Eighteen effluent samples (regurgitant plus secretion) were tested, and in 16 cases the cockroaches responded within 1 s of presentation of the sample. The two exceptional cockroaches responded within 2 and 4 s, respectively. Only four samples of pure regurgitant were available for testing, but they proved,without exception, to be inert (the cockroaches failed to scratch within 60 s of presentation of the sample).

Predation test (ants)

Only four A. aculeatus were available for testing. The results were similar with each. No sooner had the opilionid been introduced into the Petri dish, than the ants attacked (Fig. 3C). They scurried over the body of the opilionid, causing the latter to `freeze' and to adopt a stilted stance, with its legs straightened out and the body lifted off the substrate. Events proceeded quickly, but it was clear in each case that several ants succeeded in clamping their mandibles onto legs of the opilionid. They did so only within the first minute after introduction of the opilionid, and they did not long persist in their hold. The opilionid, in each case, activated its defenses, as indicated by the visible appearance of yellowish fluid along its flanks (the times, from test onset to the appearance of the defensive fluid, were recorded as 25, 35, 35 and 50 s). Following such emission the opilionid appeared to be safe from attack. The ants, as a group, responded instantly to the emission by scurrying about quickly while showing distinct avoidance of the opilionid, and of the dabs of the opilionid's effluent that had rubbed off on the dish floor. As they dashed about, the ants paused frequently to preen, wiping antennae with the forelegs (Fig. 3D), and legs against legs.

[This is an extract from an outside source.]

PBEsol predicts that orthorhombic inverse perovskite Sr3SiO has a volume of 25 Å³/atom. In the lab, it shows a volume of 25.54 Å³/atom (diffraction).

r2SCAN gives a Sn_Al center in HfAlC2 (P4/mmm, No. 123) (1 in 8) a density of states within about 0.4 eV of the Fermi level of 0.487 states/eV per atom.

HSE06 gives KVN2 (I4_1/amd, No. 141) a calculated band gap of 1.3 eV.

LDA gives a F_O center (next to 3 Cd and 1 Cu) in CuCdZn2O4 (P3m1, No. 156) (25% F) a density of states within about 0.4 eV of the Fermi level of 0.246 states/eV per atom, a net spin moment of the cell of 0.000 μB and a largest spin moment on one atom of 0.000 μB.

Neither the ants nor the opilionid suffered ill-effects from the encounters. The ants, after removal of the opilionid from their midst,gradually returned to normal, resuming their ordinary ambulatory pace, and cutting back on the frequency of preening. 12 h following the encounter they seemed all to have recovered. The opilionids showed no signs of injury, even though they had been sprayed by the ants (ants that had seized the opilionid were observed in some cases to flex their abdomen forward beneath their body as they typically do when ejecting their formic acid-containing secretion) and when stimulated by pinching, 12 h after the encounter, produced yellow defensive effluent in what seemed to be normal quantity. The opilionids evidently had not expended their entire glandular reserves in the course of the ant assaults, or incurred a lasting deficit in enteric fluid. If indeed they had depleted their enteric reserves in the course of the assaults, they had evidently reacquired enough liquid by drinking to be able to produce normal amounts of diluent for their quinonoid emissions.

Predation tests (spiders)

Application of A. aculeatus effluent to the site where the spider had inserted its chelicers into the mealworm had surprisingly little effect. In five of 15 spiders thus tested, the spiders failed to respond altogether. They continued to feed on the mealworm, without even momentarily dislodging their chelicers. In eight of the remaining ten cases, the spiders did extricate the fangs, but they did so only briefly, for no longer than it took them to reinsert their fangs at a point adjacent to where the effluent had been applied. In two cases the spiders did release their hold altogether, and as they then backed away from the mealworm, proceeded to drag their mouthparts in the sand. But they undertook such cleansing behavior only briefly, and within 2 min in one case and 4 min in the other, returned to the mealworm to finish the meal. In all 15 cases the spiders reduced the mealworms to small packets of indigestible remains, as lycosids typically do with insect prey.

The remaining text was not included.